Floating Axe

Elisha the prophet, in the Lord’s power, performed such amazing miracles. II Kings is packed with accounts of the miracles of both Elijah and later Elisha. For instance, there was the time Elisha declared a barren woman and her husband would have a son the next year. Then there was the time when that child died of a high fever. Elisha literally lay on the child until he began to breathe. He cured Naaman of leprosy by having him dip seven times in the Jordan River.
Those were all huge, life changing works of God. But, somehow, the account of the floating axe head has always seemed even more astonishing. The story is tucked in amongst those wonderful miracles and could be missed. Maybe the reason it strikes me as so amazing is because it was not a life and death situation.
Basically, in my own words, this is what happened. Elisha’s followers said they needed a bigger house. So Elisha said okay and told them to go with him to the Jordan River and cut down some strong straight timber. While they were felling trees, one man’s axe head flew off and clunked into the river. The poor man was horrified. Not only could he not finish his job but the axe head was borrowed. Elisha calmly asked where in the river the axe had gone down. He proceeded to take a branch and throw it into the very spot. Suddenly the axe head appeared floating on top of the water.
Maybe you’ve never wielded an axe or even carried one but I have. An axe head is heavy. The last time (many moons ago!) I tried to split a pine knot into rich pine splinters, I declare the axe had gotten heavier than before. Lifting it above my head was hard enough. Bringing it down with cutting force to the very spot needed was yet another. I think I settled on two or three splinters, just enough to light the fire that night. Let Charles with his rippling muscled, calf-delivering arms split the rest!

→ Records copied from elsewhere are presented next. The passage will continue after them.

Approximate values from a learned model for materials that may not exist

amorphous Si-Sc-O-N (cation ratio Si:Sc = 90:10, N/(N+O) = 0.12) was studied in ML-DFT (r2SCAN) (remark: a learned potential made the glass), where its formation energy E_f equals -2.70 eV atom⁻¹.
Within ML-DFT (r2SCAN), amorphous Sb55Al45 oxide (remark: a learned potential made the glass) is found to have a formation energy E_f of -2.32 eV atom⁻¹.
Within ML-DFT (r2SCAN), amorphous La-Si-Al-O-N (cation ratio La:Si:Al = 50:37:13, N/(N+O) = 0.07) (remark: a learned potential made the glass) is found to have a formation energy E_f of -3.26 eV atom⁻¹.
amorphous Ge–As–Se (31 at.% Ge, 23 at.% As and 46 at.% Se) was studied in ML-r2SCAN+D3 (remark: a learned potential made the glass), where its formation energy E_f equals -0.07 eV atom⁻¹.
amorphous AsSe (atomic ratio As:Se = 10:90) was studied in ML-r2SCAN+D3 (remark: a learned potential made the glass), where its formation energy E_f equals 0.07 eV atom⁻¹.
amorphous Ge20As18S62 was studied in ML-r2SCAN+D3 (remark: a learned potential made the glass), where its formation energy E_f equals -0.19 eV atom⁻¹.
amorphous Sr57Se43 oxide was studied in ML-DFT (r2SCAN) (remark: a learned potential made the glass), where its formation energy E_f equals -2.37 eV atom⁻¹.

No one was about to die because Elisha’s follower lost that axe head. But it was a borrowed tool! Could the man not afford his own axe? If he couldn’t afford his own, how could he pay the owner for the lost axe? Elisha recognized his plight and decided to remedy it. He threw in a stick and up floated the axe head.
Feathers float; only God could make iron float.
Just as centuries later Jesus, the Son of God, stepped into an ordinary life crisis and turned water into wine at a wedding, so God stepped into an ordinary life crisis during a timbering day by the Jordan and lifted a heavy axe head to float on the water.
Do you think that man or any of the other workmen ever forgot the floating axe? What impact did it have on their lives? Even today, as I read about it, I’m touched by the realization that God cares about the seemingly insignificant problems we have.